Which lines in the records below contain the word "InGaSeTe"? Return each of them.

■ GIVEN INFORMATION ■
Segment Open
Relaxed structures: NaYSeTe

Biaxial strain was applied to NaYSeTe in the (001) plane. Positive strain is tensile. Indices refer to the conventional cell of the ordered crystal (I212121). The atoms and the rest of the lattice relaxed, so that the only stress is the imposed one.

NaYSeTe (I212121), relaxed in r2SCAN:
{"group": "I2_12_12_1", "cell": {"a": 7.504, "b": 7.56, "c": 9.537}, "sites": [["Na", "4c", 0, 0.25, 0.4159], ["Se", "4b", 0.25, 0.4756, 0], ["Te", "4a", 0.2407, 0, 0.75], ["Y", "4c", 0, 0.25, 0.8968]]}

NaYSeTe (I212121), -1.6% biaxial strain in the (001) plane, relaxed in r2SCAN:
{"group": "I2_12_12_1", "cell": {"a": 7.383, "b": 7.438, "c": 10.101}, "sites": [["Na", "4c", 0, 0.25, 0.4102], ["Se", "4b", 0.25, 0.4742, 0], ["Te", "4a", 0.242, 0, 0.75], ["Y", "4c", 0, 0.25, 0.892]]}

NaYSeTe (I212121), -1.6% biaxial strain in the (001) plane, relaxed in PBEsol (doubtful: it relaxed to a cell whose proportions differ from the given one's by over 8%):
{"group": "I2_12_12_1", "cell": {"a": 7.397, "b": 7.425, "c": 9.146}, "sites": [["Na", "4c", 0, 0.25, 0.4232], ["Se", "4b", 0.25, 0.4809, 0], ["Te", "4a", 0.2463, 0, 0.75], ["Y", "4c", 0, 0.25, 0.8998]]}

NaYSeTe (I212121), -0.8% biaxial strain in the (001) plane, relaxed in r2SCAN:
{"group": "I2_12_12_1", "cell": {"a": 7.443, "b": 7.499, "c": 9.777}, "sites": [["Na", "4c", 0, 0.25, 0.4135], ["Se", "4b", 0.25, 0.4754, 0], ["Te", "4a", 0.2417, 0, 0.75], ["Y", "4c", 0, 0.25, 0.8944]]}

NaYSeTe (I212121), -0.8% biaxial strain in the (001) plane, relaxed in PBEsol (doubtful: it relaxed to a cell whose proportions differ from the given one's by over 8%):
{"group": "I2_12_12_1", "cell": {"a": 7.457, "b": 7.486, "c": 8.962}, "sites": [["Na", "4c", 0, 0.25, 0.4245], ["Se", "4b", 0.25, 0.4809, 0], ["Te", "4a", 0.2446, 0, 0.75], ["Y", "4c", 0, 0.25, 0.9028]]}

NaYSeTe (I212121), +0.8% biaxial strain in the (001) plane, relaxed in r2SCAN:
{"group": "I2_12_12_1", "cell": {"a": 7.563, "b": 7.62, "c": 9.367}, "sites": [["Na", "4c", 0, 0.25, 0.4176], ["Se", "4b", 0.25, 0.4751, 0], ["Te", "4a", 0.2392, 0, 0.75], ["Y", "4c", 0, 0.25, 0.8988]]}

NaYSeTe (I212121), +0.8% biaxial strain in the (001) plane, relaxed in PBEsol:
{"group": "I2_12_12_1", "cell": {"a": 7.578, "b": 7.606, "c": 8.754}, "sites": [["Na", "4c", 0, 0.25, 0.4263], ["Se", "4b", 0.25, 0.4787, 0], ["Te", "4a", 0.2403, 0, 0.75], ["Y", "4c", 0, 0.25, 0.9067]]}

NaYSeTe (I212121), +1.6% biaxial strain in the (001) plane, relaxed in r2SCAN:
{"group": "I2_12_12_1", "cell": {"a": 7.623, "b": 7.68, "c": 9.242}, "sites": [["Na", "4c", 0, 0.25, 0.4188], ["Se", "4b", 0.25, 0.474, 0], ["Te", "4a", 0.2373, 0, 0.75], ["Y", "4c", 0, 0.25, 0.9004]]}

NaYSeTe (I212121), +1.6% biaxial strain in the (001) plane, relaxed in PBEsol:
{"group": "I2_12_12_1", "cell": {"a": 7.638, "b": 7.667, "c": 8.691}, "sites": [["Na", "4c", 0, 0.25, 0.4268], ["Se", "4b", 0.25, 0.477, 0], ["Te", "4a", 0.2379, 0, 0.75], ["Y", "4c", 0, 0.25, 0.908]]}

NaYSeTe (I212121), +1.6% biaxial strain in the (001) plane, other dimensions held, relaxed in r2SCAN:
{"group": "I2_12_12_1", "cell": {"a": 7.623, "b": 7.68, "c": 9.542}, "sites": [["Na", "4c", 0, 0.25, 0.4147], ["Se", "4b", 0.25, 0.4708, 0], ["Te", "4a", 0.2352, 0, 0.75], ["Y", "4c", 0, 0.25, 0.8973]]}

NaYSeTe (I212121), +1.6% biaxial strain in the (001) plane, other dimensions held, relaxed in PBEsol (doubtful: it relaxed to a cell whose proportions differ from the given one's by over 8%):
{"group": "I2_12_12_1", "cell": {"a": 7.638, "b": 7.667, "c": 8.841}, "sites": [["Na", "4c", 0, 0.25, 0.4247], ["Se", "4b", 0.25, 0.4754, 0], ["Te", "4a", 0.2369, 0, 0.75], ["Y", "4c", 0, 0.25, 0.9055]]}

Relaxed structures from a DFT study of H2 adsorbed on W(110)

They can include metastable forms and reference structures, such as a clean host or a free molecule. Learned potentials proposed many of the starting structures, and made any amorphous part.

A slab (H2W64), relaxed in rev-vdW-DF2 with the first 32 atoms held:
66
Lattice="10.9878 0 0 -3.6626 10.3594 0 0 0 25" pbc="T T F"
W 0 0 6
W 2.747 0 6
W 5.494 0 6
W 8.241 0 6
W -0.916 2.59 6
W 1.831 2.59 6
W 4.578 2.59 6
W 7.325 2.59 6
W -1.831 5.18 6
W 0.916 5.18 6
W 3.663 5.18 6
W 6.41 5.18 6
W -2.747 7.769 6
W 0 7.769 6
W 2.747 7.769 6
W 5.494 7.769 6
W 0.916 1.295 8.243
W 3.663 1.295 8.243
W 6.41 1.295 8.243
W 9.156 1.295 8.243
W 0 3.885 8.243
W 2.747 3.885 8.243
W 5.494 3.885 8.243
W 8.241 3.885 8.243
W -0.916 6.475 8.243
W 1.831 6.475 8.243
W 4.578 6.475 8.243
W 7.325 6.475 8.243
W -1.831 9.064 8.243
W 0.916 9.064 8.243
W 3.663 9.064 8.243
W 6.41 9.064 8.243
W 0 0 10.492
W 5.491 0.004 10.491
W 8.241 -0.001 10.492
W -0.915 2.59 10.492
W 1.835 2.586 10.49
W 4.577 2.591 10.488
W 7.325 2.59 10.492
W 0.912 5.174 10.476
W 3.656 5.184 10.494
W 6.409 5.18 10.487
W 9.152 5.181 10.491
W -2.745 7.769 10.488
W 0.007 7.765 10.494
W 2.751 7.775 10.476
W 5.498 7.768 10.491
W -0.915 10.358 10.488
W -0.003 3.88 12.643
W 3.666 9.069 12.643
W 0.917 1.293 12.657
W 3.663 1.294 12.662
W 6.409 1.296 12.657
W 9.157 1.295 12.664
W 2.752 3.873 12.657
W 5.495 3.884 12.655
W 8.24 3.885 12.657
W -0.928 6.475 12.657
W 1.831 6.474 12.719
W 4.591 6.473 12.657
W 7.326 6.474 12.662
W -1.832 9.064 12.655
W 0.91 9.075 12.657
W 6.411 9.063 12.657
H 2.193 6.216 14.559
H 1.47 6.726 14.56

A slab (H2W64), relaxed in rev-vdW-DF2 with the first 32 atoms held:
66
Lattice="10.9878 0 0 -3.6626 10.3594 0 0 0 25" pbc="T T F"
W 0 0 6
W 2.747 0 6
W 5.494 0 6
W 8.241 0 6
W -0.916 2.59 6
W 1.831 2.59 6
W 4.578 2.59 6
W 7.325 2.59 6
W -1.831 5.18 6
W 0.916 5.18 6
W 3.663 5.18 6
W 6.41 5.18 6
W -2.747 7.769 6
W 0 7.769 6
W 2.747 7.769 6
W 5.494 7.769 6
W 0.916 1.295 8.243
W 3.663 1.295 8.243
W 6.41 1.295 8.243
W 9.156 1.295 8.243
W 0 3.885 8.243
W 2.747 3.885 8.243
W 5.494 3.885 8.243
W 8.241 3.885 8.243
W -0.916 6.475 8.243
W 1.831 6.475 8.243
W 4.578 6.475 8.243
W 7.325 6.475 8.243
W -1.831 9.064 8.243
W 0.916 9.064 8.243
W 3.663 9.064 8.243
W 6.41 9.064 8.243
W 0 0 10.489
W 2.747 0 10.489
W 5.494 0 10.489
W 8.241 0 10.489
W -0.916 2.59 10.489
W 1.831 2.59 10.489
W 4.578 2.59 10.489
W 7.325 2.59 10.489
W -1.831 5.18 10.489
W 0.916 5.18 10.489
W 3.663 5.18 10.489
W 6.409 5.18 10.489
W -2.747 7.77 10.489
W 0 7.769 10.489
W 2.747 7.769 10.489
W 5.494 7.769 10.489
W 0.915 1.295 12.656
W 3.662 1.295 12.656
W 6.409 1.295 12.656
W 9.156 1.295 12.656
W 0 3.885 12.656
W 2.747 3.885 12.656
W 5.494 3.885 12.656
W 8.241 3.885 12.656
W -0.916 6.474 12.656
W 1.831 6.475 12.656
W 4.578 6.474 12.656
W 7.325 6.475 12.656
W -1.831 9.064 12.656
W 0.916 9.064 12.656
W 3.663 9.064 12.656
W 6.409 9.064 12.656
H -0.773 8.336 16.179
H -0.876 8.385 16.922
Relaxed crystal structures

Ta5Te2 (I4/mmm), no spin, relaxed in r2SCAN+rVV10:
{"group": "I4/mmm", "cell": {"a": 3.435, "c": 25.127}, "sites": [["Ta", "2a", 0, 0, 0], ["Ta", "4e", 0, 0, 0.4379], ["Ta", "4e", 0, 0, 0.1224], ["Te", "4e", 0, 0, 0.3155]]}

NiTe2 (P-3m1), relaxed in r2SCAN+D4:
{"group": "P-3m1", "cell": {"a": 3.852, "c": 5.29}, "sites": [["Ni", "1a", 0, 0, 0], ["Te", "2d", "1/3", "2/3", 0.2456]]}

Relaxed structures: CuCl

Films of CuCl with (110) faces were cut to different thicknesses. Each has the bulk's composition, and bare surfaces. The in-plane lattice was held at the bulk's, and all atoms relaxed.

The (110) surface of CuCl (F-43m), 3.8 Å film, relaxed in r2SCAN (VASP):
4
Lattice="5.358 0 0 0 3.7887 0 0 0 14.8779" pbc="T T F"
Cl 3.82 0 6.348
Cu 2.877 1.894 7.145
Cu 0.198 0 7.733
Cl 1.141 1.894 8.53

The (110) surface of CuCl (F-43m), 3.8 Å film, relaxed in PBEsol (GPAW):
4
Lattice="5.3115 0 0 0 3.7558 0 0 0 14.8779" pbc="T T F"
Cl 3.787 0 6.345
Cu 2.852 1.878 7.146
Cu 0.197 0 7.732
Cl 1.131 1.878 8.533

The (110) surface of CuCl (F-43m), 5.6 Å film, relaxed in r2SCAN (VASP):
6
Lattice="5.358 0 0 0 3.7887 0 0 0 16.7558" pbc="T T F"
Cl 4.035 0 6.228
Cu 3.108 1.894 7.134
Cu 4.609 0 8.378
Cl 1.199 1.894 8.378
Cu 3.108 1.894 9.622
Cl 4.035 0 10.528

The (110) surface of CuCl (F-43m), 7.5 Å film, relaxed in r2SCAN (VASP):
8
Lattice="5.358 0 0 0 3.7887 0 0 0 18.6337" pbc="T T F"
Cl 4.096 0 6.181
Cu 3.243 1.894 7.143
Cu 4.765 0 8.282
Cl 1.292 1.894 8.287
Cl 3.971 0 10.346
Cu 2.086 1.894 10.352
Cu 0.564 0 11.491
Cl 1.417 1.894 12.453

The (110) surface of CuCl (F-43m), 9.4 Å film, relaxed in r2SCAN (VASP):
10
Lattice="5.358 0 0 0 3.7887 0 0 0 20.5116" pbc="T T F"
Cl 3.932 0 6.251
Cu 3.21 1.894 7.27
Cu 5.042 0 8.181
Cl 1.229 1.894 8.39
Cl 4.01 0 10.256
Cu 2.651 1.894 10.256
Cl 1.229 1.894 12.122
Cu 5.042 0 12.33
Cu 3.21 1.894 13.242
Cl 3.932 0 14.261

Relaxed structures: CdCl2

In a sheet of CdCl2, every Cl atom was replaced by Br or I. Each began in the structure of CdCl2, and the atoms and the in-plane lattice relaxed within its symmetry.

A sheet of CdBr2, held on the lattice of CdCl2, relaxed in PBE (VASP):
3
Lattice="3.9016 0 0 -1.9508 3.3789 0 0 0 15.89" pbc="T T F"
Br 0 2.253 6.294
Cd 0 0 7.945
Br 1.951 1.126 9.596

Relaxed structures: InGaSeTe

In InGaSeTe, one Te atom in 7 was replaced by Sb, I or Bi. All runs used one cell of 28 atoms, in which the atoms and the lattice relaxed.

InGaSeTe (R3m), relaxed in r2SCAN+D3(BJ):
{"group": "R3m", "cell": {"a": 4.047, "c": 25.347}, "sites": [["Ga", "3a", 0, 0, 0.0047], ["In", "3a", 0, 0, 0.1077], ["Se", "3a", 0, 0, 0.8238], ["Te", "3a", 0, 0, 0.6215]]}

Sb substituting for Te in InGaSeTe (R3m), 1 in 7, relaxed in r2SCAN+D3(BJ):
{"group": "R3", "cell": {"a": 10.769, "c": 24.793}, "sites": [["Ga", "3a", 0, 0, 0.5765], ["Ga", "9b", 0.0469, 0.232, 0.2392], ["Ga", "9b", 0.1418, 0.7123, 0.5756], ["In", "3a", 0, 0, 0.6815], ["In", "9b", 0.0478, 0.2392, 0.3453], ["In", "9b", 0.1426, 0.7138, 0.6808], ["Sb", "3a", 0, 0, 0.1887], ["Se", "3a", 0, 0, 0.3949], ["Se", "9b", 0.0472, 0.2382, 0.0638], ["Se", "9b", 0.1424, 0.7152, 0.3971], ["Te", "9b", 0.0451, 0.2364, 0.8594], ["Te", "9b", 0.1433, 0.7124, 0.1929]]}

Sb substituting for Te in InGaSeTe (R3m), 1 in 7, relaxed in PBE+D3(BJ):
{"group": "R3", "cell": {"a": 10.798, "c": 24.375}, "sites": [["Ga", "3a", 0, 0, 0.1471], ["Ga", "9b", 0.0466, 0.2305, 0.8094], ["Ga", "9b", 0.1415, 0.7122, 0.1459], ["In", "3a", 0, 0, 0.2544], ["In", "9b", 0.0477, 0.2389, 0.9178], ["In", "9b", 0.1425, 0.714, 0.2534], ["Sb", "3a", 0, 0, 0.7556], ["Se", "3a", 0, 0, 0.9696], ["Se", "9b", 0.0473, 0.2379, 0.6381], ["Se", "9b", 0.1423, 0.7153, 0.9716], ["Te", "9b", 0.0451, 0.2366, 0.428], ["Te", "9b", 0.1436, 0.7128, 0.7615]]}

I substituting for Te in InGaSeTe (R3m), 1 in 7, relaxed in r2SCAN+D3(BJ):
{"group": "R3", "cell": {"a": 10.76, "c": 25.312}, "sites": [["Ga", "3a", 0, 0, 0.8537], ["Ga", "9b", 0.0461, 0.8089, 0.5203], ["Ga", "9b", 0.1244, 0.4044, 0.8505], ["I", "3a", 0, 0, 0.23], ["In", "3a", 0, 0, 0.75], ["In", "9b", 0.0482, 0.81, 0.4167], ["In", "9b", 0.1393, 0.4246, 0.7473], ["Se", "3a", 0, 0, 0.0351], ["Se", "9b", 0.0452, 0.8087, 0.6995], ["Se", "9b", 0.1456, 0.4314, 0.0327], ["Te", "9b", 0.0456, 0.8086, 0.9045], ["Te", "9b", 0.1423, 0.4295, 0.2376]]}

I substituting for Te in InGaSeTe (R3m), 1 in 7, relaxed in PBE+D3(BJ):
{"group": "R3", "cell": {"a": 10.785, "c": 24.905}, "sites": [["Ga", "3a", 0, 0, 0.5736], ["Ga", "9b", 0.0532, 0.2626, 0.2437], ["Ga", "9b", 0.1424, 0.7131, 0.5737], ["I", "3a", 0, 0, 0.1966], ["In", "3a", 0, 0, 0.6796], ["In", "9b", 0.0477, 0.2417, 0.3493], ["In", "9b", 0.1433, 0.7147, 0.6796], ["Se", "3a", 0, 0, 0.3969], ["Se", "9b", 0.0473, 0.2348, 0.0655], ["Se", "9b", 0.1421, 0.7115, 0.3986], ["Te", "9b", 0.0466, 0.2367, 0.8544], ["Te", "9b", 0.1419, 0.7118, 0.1875]]}

Bi substituting for Te in InGaSeTe (R3m), 1 in 7, relaxed in r2SCAN+D3(BJ):
{"group": "R3", "cell": {"a": 10.794, "c": 24.806}, "sites": [["Bi", "3a", 0, 0, 0.7554], ["Ga", "3a", 0, 0, 0.1484], ["Ga", "9b", 0.0476, 0.2338, 0.8108], ["Ga", "9b", 0.1409, 0.7108, 0.1471], ["In", "3a", 0, 0, 0.2534], ["In", "9b", 0.0485, 0.2394, 0.9169], ["In", "9b", 0.1423, 0.7138, 0.2522], ["Se", "3a", 0, 0, 0.9663], ["Se", "9b", 0.047, 0.2381, 0.635], ["Se", "9b", 0.142, 0.7148, 0.9687], ["Te", "9b", 0.0435, 0.2356, 0.4313], ["Te", "9b", 0.1434, 0.7114, 0.7648]]}

Bi substituting for Te in InGaSeTe (R3m), 1 in 7, relaxed in PBE+D3(BJ):
{"group": "R3", "cell": {"a": 10.828, "c": 24.399}, "sites": [["Bi", "3a", 0, 0, 0.7516], ["Ga", "3a", 0, 0, 0.1476], ["Ga", "9b", 0.0476, 0.2332, 0.8097], ["Ga", "9b", 0.1405, 0.7106, 0.1458], ["In", "3a", 0, 0, 0.2549], ["In", "9b", 0.0487, 0.2394, 0.9182], ["In", "9b", 0.1422, 0.714, 0.2532], ["Se", "3a", 0, 0, 0.9695], ["Se", "9b", 0.0471, 0.2377, 0.6377], ["Se", "9b", 0.1418, 0.7146, 0.9718], ["Te", "9b", 0.0434, 0.2357, 0.4284], ["Te", "9b", 0.1438, 0.7116, 0.7619]]}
Segment Closed
■ TASK ANSWER ■
Relaxed structures: InGaSeTe
In InGaSeTe, one Te atom in 7 was replaced by Sb, I or Bi. All runs used one cell of 28 atoms, in which the atoms and the lattice relaxed.
InGaSeTe (R3m), relaxed in r2SCAN+D3(BJ):
Sb substituting for Te in InGaSeTe (R3m), 1 in 7, relaxed in r2SCAN+D3(BJ):
Sb substituting for Te in InGaSeTe (R3m), 1 in 7, relaxed in PBE+D3(BJ):
I substituting for Te in InGaSeTe (R3m), 1 in 7, relaxed in r2SCAN+D3(BJ):
I substituting for Te in InGaSeTe (R3m), 1 in 7, relaxed in PBE+D3(BJ):
Bi substituting for Te in InGaSeTe (R3m), 1 in 7, relaxed in r2SCAN+D3(BJ):
Bi substituting for Te in InGaSeTe (R3m), 1 in 7, relaxed in PBE+D3(BJ):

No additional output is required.